Those coming to AI and machine learning from allied disciplines like mathematics, economics, strategy or decision modeling might find this book fits well into their reading plans.

This book will probably not satisfy those skilled in AI, but I would not hesitate to recommend the book to those with whom I work in industrial planning that find themselves interested in the application of AI concepts to our field.

I found it interesting and inspiring. Complete and complex enough for me to develop an understanding of AI, and a framework for the application of its tools, but not overwhelming.

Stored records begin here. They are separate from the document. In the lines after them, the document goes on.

First-principles data

Al(111) with a terrace F density of 0.9 per nm², etch step *Al + *F → AlF(g) (the Al is an adatom, and takes F from the terrace), 1.10 nm² cell; rev-vdW-DF2//r2SCAN+rVV10 (remark: not checked against measurements; a higher saddle may lie on the way); activation energy Ea 0.01 eV; ETS − E_products(ads) 0.19 eV; max_(i<j) (Ej − Ei) along the reaction path, including desorption 0.95 eV
fcc Al(100) under a thin melt-quenched SiO2 layer, layer of 40 atoms per nm², mean of 2 samples, 128 Å² surface cell; LAK + Boltzmann transport (remark: the same calculation in r2SCAN missed its lab check; a learned potential made the layer); 1 - p (0 for a specular surface) 0.763; dρ/d(1/t) per surface in the thick-film limit 8.84 μΩ cm nm
gas-phase reaction LaCp2(NH2) → LaCp2 + NH2; a collision-limit estimate on ωB97M(2)//PBE0-D3(BJ) (remark: not checked against measurements); log10 of the upper-bound first-order rate constant (s⁻¹) in the high-pressure limit at 200 °C -27.1; log10 of the upper-bound first-order rate constant (s⁻¹) in the high-pressure limit at 300 °C -19.5; log10 of the upper-bound first-order rate constant (s⁻¹) in the high-pressure limit at 400 °C -14.1
PH₃ adsorbed on α-cristobalite SiO₂(101) with 4.9 F per nm², coverage 0.61 per nm², intact; r2SCAN+rVV10; minimum nonbonded P(ads)···Si(surf) distance 3.86 Å; largest change in phosphorus-hydrogen bond length on adsorption -0.002 Å
SiH₃N(C(CH₃)(NCH₃))(CH₃)* → SiH₂N(C(CH₃)(NCH₃))(CH₃)* + H* on the Si-terminated NiSi₂(111) surface; RPBE//rev-vdW-DF2 (remark: it probably has a faster way to split; the reactant is unbound in this method, so this means little); activation barrier relative to the adsorbed reactant 0.18 eV
clean Co(0001) surface, full inhibitor layer of acetylacetone (enol) (bound by Hacac → C5H7O2* + ½ H2), 1.47 nm² cell, 2.7 molecules per nm²; optB88-vdW//r2SCAN+rVV10 (remark: r2SCAN+rVV10 missed its lab check on layers' densities and losses); average ΔE of reaction per molecule -1.05 eV; reaction energy for re-adsorption of the most weakly bound molecule -0.79 eV
clean (0001)-oriented α-Al₂O₃ surface, surface O atom (bonded to 5 Al; 2.1 Å below the adsorbate-free surface's top heavy atom) beside the adsorbed product of the step Hf(NEtMe)4 → Hf(NEtMe)3* + NEtMe*, coverage 0.73 per nm²; r2SCAN on r2SCAN+rVV10 geometries (remark: the product may have lower forms); ground-state Bader charge of O -1.70 e; QTAIM charge of O in the presence of the core hole, including the hole's charge -0.99 e
clean Cu(111) surface, full inhibitor layer of trimethylamine (bound by NMe3 → C3H8N* + ½ H2), 1.48 nm² cell, 2.7 molecules per nm²; rev-vdW-DF2//r2SCAN+rVV10 (remark: r2SCAN+rVV10 missed its lab check on layers' densities and losses; the full layer is unfavourable at 200 °C and 100 Pa; this layer may not form); average ΔE of reaction per molecule 0.33 eV; reaction energy for re-adsorption of the most weakly bound molecule 0.52 eV
Pca2_1 ZrO₂:Sn with 6.25% Sn on the cation sublattice and 3.12% uncompensated O vacancies on the O sublattice, stress-free, one quasi-random Zr30Sn2O62 cell; DFT (PBEsol) (remark: not checked against measurements); mean strain-clamped static permittivity, electronic plus ionic 27.4; mean optical dielectric constant 5.72; static dielectric constant along the long a axis at fixed strain 23.7; static dielectric constant along b at fixed strain 29.2; εcc(0) at fixed strain, c being the polar axis 29.3
rock-salt magnesia, vacant Mg site, charge +2, spin 2, about D4h symmetry, nucleus: Mg with 6 O at 2.06 to 2.13 Å, 2.13 Å from the atom with the most spin, mean of 4 alike; r2SCAN on HSE06 geometries (remark: HSE06, which gave the structure, may spread the hole too far; the isotropic part lacks core polarization); A_iso(²⁵Mg) 0.94 MHz; dipolar hyperfine constant b(²⁵Mg) with A∥ = a + 2b 0.04 MHz
a-In–Ga–Zn–O with cation ratio In:Ga:Zn = 3:1:1, Ga atom (bonded to 4 O; 2.91 Å from the defect) at interstitial H (charge -1; as a hydroxyl; nearest metals Ga at 2.3 Å, In at 2.5 Å, In at 2.5 Å, In at 2.8 Å and Ga at 2.9 Å); DFT (r2SCAN) (remark: not checked against measurements; a learned potential made the glass; it may ionize in a larger cell; metals trap two of the electrons, and in HSE06 such forms are almost never as stable as charge +1; includes a lasting rearrangement of the glass; without the cell's charged background, about 0.2 eV higher per unit of positive charge; with the core hole its sign may differ); ΔEB(Ga 1s, initial state) with respect to the pristine-film Ga average -0.04 eV; initial-state Ga 1s core-level binding energy shift relative to the same atom in the defect-free structure 0.19 eV
amorphous InGaZnO₄ cooled from the melt at 270 K/ps, O atom (bonded to 2 Ga and 1 Zn; 3.56 Å from the defect) at an O vacancy (charge +2; the missing O was bonded to 1 Ga and 2 Zn; nearest metals Ga at 2.0 Å, Ga at 3.0 Å, Zn at 3.0 Å, Zn at 3.0 Å and Ga at 3.1 Å); DFT (r2SCAN) (remark: such values missed their lab check; a learned potential made the glass; includes a lasting rearrangement of the glass); NQCC C_Q for ¹⁷O 3.68 MHz; quadrupolar asymmetry parameter ηQ 0.76
CoSi (cobalt monosilicide) [P2₁3, no. 198], free-standing 0.66 nm thick (100) film, 12 atomic layers, both faces Co/Si-terminated and cut 0.87 Å above the next Co/Si layer, with 5.2 O atoms/nm² adsorbed in an ordered layer on the top face, 300 K, current along the more conductive in-plane <100> axis; DFT (r2SCAN) (remark: not checked against measurements; magnetic here, unlike the bulk, perhaps spuriously; for the clean film: functionals differ widely on its moments); ballistic conductance relative to the clean film along the same crystal direction 0.799
NF₃/anatase TiO₂(101) adsorption system with a bare substrate, coverage 0.86 per nm², reacted: split into NO (with O from the surface, unbound) and 3 × F (on Ti), 3 F-N bonds opened; ωB97M-V//r2SCAN+rVV10 (remark: not checked against measurements; other products may be lower); energy of reactive adsorption from the gas phase, negative for exothermic adsorption -4.71 eV
solution-phase reaction H₂O + Y(OH)₂(OSi(OH)₃)(H₂O) → Si(OH)₄ + Y(OH)₃(H₂O) (H2O solvent), undissociated molecules at 1 mol/L in pure water, no explicit solvent; ωB97M-V/C-PCM//B3LYP-D4 (remark: checked against only a few measurements); free-energy change ΔG from reactants to products at 25 °C 20.3 kJ mol⁻¹
R-type WSe₂ homobilayer with AbA BcB stacking, under a vertical pressure of 0.5 GPa, sites lettered from the bottom, anions in capitals; DFT-LDA (remark: not checked against measurements); vertical distance between the nearest atomic planes of adjacent layers 3.015 Å; potential step (top vacuum minus bottom vacuum) -75.3 mV; interlayer shear mode (SM) frequency for rigid layers 18.0 cm-1; ω_LBM (rigid layers) 28.5 cm-1; energy spacing between the highest and second-highest valence bands at K 89 meV; ⟨φ⟩_top − ⟨φ⟩_bottom (layer averages of the electrostatic potential at the atoms) -71.9 mV
polar orthorhombic (Pca21) ZrO2 with La on 6.25% of the cation sites and compensating vacancies on 1.56% of the O sites, (111) film at +1% biaxial strain, one quasi-random Zr30La2O63 cell; DFT (PBEsol) (remark: not checked against measurements); mean strain-clamped static permittivity, electronic plus ionic 29.2; out-of-plane static dielectric constant at fixed strain 28.7; mean optical dielectric constant 5.46; static dielectric constant along the long a axis at fixed strain 24.3; static dielectric constant along b at fixed strain 30.9; εcc(0) at fixed strain, c being the polar axis 32.5
wurtzite ZnO [P63mc], Co on Zn's site, in its lowest form at each charge; hybrid DFT (HSE06) (remark: not checked against measurements); relaxation volume in charge state 0 0.2 Å^3; dE_f/dε for biaxial strain in the (001) plane, tension positive, q = 0 -3 meV/%; dE_f/dε (uniaxial stress ∥ [100], tensile ε > 0, q = 0) -1 meV/%
polar Pca2₁ HfO₂ containing Sc on 6.25% of cation sites together with compensating O-site vacancies on 1.56% of O sites, (111) film at -3% biaxial strain, one quasi-random Hf30Sc2O63 cell; r2SCAN+rVV10; average Z*_Born(Sc) 3.91 e; average Z*_Born(Hf) 5.18 e; average Z*_Born(O) -2.59 e
amorphous HfO2 with 6.7 OH per nm², reaction C3H9OSi* + H2O → C3H10OSi + OH* at a full inhibitor layer of chlorotrimethylsilane (bound by SiMe3Cl + H* → SiC3H9* + HCl; 2.5 per nm²), 1.19 nm² cell; r2SCAN+rVV10 (remark: one patch of a glass that a learned potential made); Bader net atomic charge of the reacting Hf at the saddle point 2.76 e; Bader net atomic charge of the reacting H at the saddle point 0.64 e
solution-phase reaction HF + SiH(OSiH₃)₃ → SiHF(OSiH₃)₂ + SiH₃(OH) (solvent: water), undissociated molecules at 1 mol/L in pure water, no explicit solvent; PBE0-D3(BJ)/SMD//B3LYP-D4 (remark: checked against only a few measurements; the continuum hydrates HF too weakly); free-energy change ΔG from reactants to products at 25 °C -24.4 kJ mol⁻¹
indium-doped wurtzite AlN (16.7% of cation sites), stress-free, one quasi-random Al40In8N48 cell; DFT (r2SCAN) (remark: not checked against measurements); unit-cell edge length a 3.177 Å; unit-cell edge c 5.109 Å
a-In–Ga–Zn–O with cation ratio In:Ga:Zn = 1:2:1, O atom (neighbours Ga at 1.86 Å (which has 4 O), Ga at 1.94 Å (5 O), Zn at 1.96 Å (4 O); 3.16 Å from the defect) at an O vacancy (charge +1; the missing O was bonded to 3 Ga; nearest metals Ga at 1.7 Å, Ga at 1.9 Å, Ga at 2.6 Å, Ga at 3.4 Å and Zn at 3.4 Å); LAK on r2SCAN geometries (remark: a learned potential made the glass; this form is never the stable one in HSE06); s-projected atomic spin population (PAW sphere) 0.004 electrons; p-orbital spin population in the atom's PAW sphere 0.061 electrons
gas-phase reaction [BMe2(OAc)]2 → 2 BMe2(OAc); r2SCAN-D4//PBE0-D3(BJ) (remark: not checked against measurements); Δ_dissH(298 K) 59.9 kJ mol⁻¹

I would also recommend it as one of a two textbook set for a graduate course on the application of AI and machine learning techniques to those outside of the field. The other book would need to be an applications text (or maybe a "Kinko's" notes pack).

Writing an interesting book on AI without making it overwhelming seems to me a tough task. This author handled the task admirably; the result is an interesting and inspiring text on machine learning.

Rating: 3
Summary: patchy but interesting
Comment: Sure, the book jumps around a bit, is patchy when it comes to technical details and is fairly poorly referenced, but there's some interesting and inspiring ideas here. However, if you're from a country with a lousy exchange rate with the US (such as poor old Australia) then wait for the paperback edition!

Rating: 1
Summary: pretty trashy
Comment: I was very disappointed by this book. He makes a valid point that most machine learning research is concerned with attribute-based (propositional) representations, and that many problems require relational (first-order) representations, but this is not a novel claim.

He calls propositional learning "fence'n'fill" algorithms, because they basically carve up the input space (e.g., a perceptron uses linear boundaries). The advantage is that they are fast and well-understood. In the final chapter, he proposes an algorithm for relational learning which is based on top of a standard fence-n-fill algorithm, but doesn't explain it well, and doesn't give any compelling evidence that it works. The papers on his web site are no better.

He intersperses what little technical material he has with some historical anecdotes about code-breaking during WWII, etc. It's not really clear what the connection is. Overall, the book just does not hang together.

If you felt inclined to buy this book, I would recommend you check out Andy Clark's excellent "Being There" instead.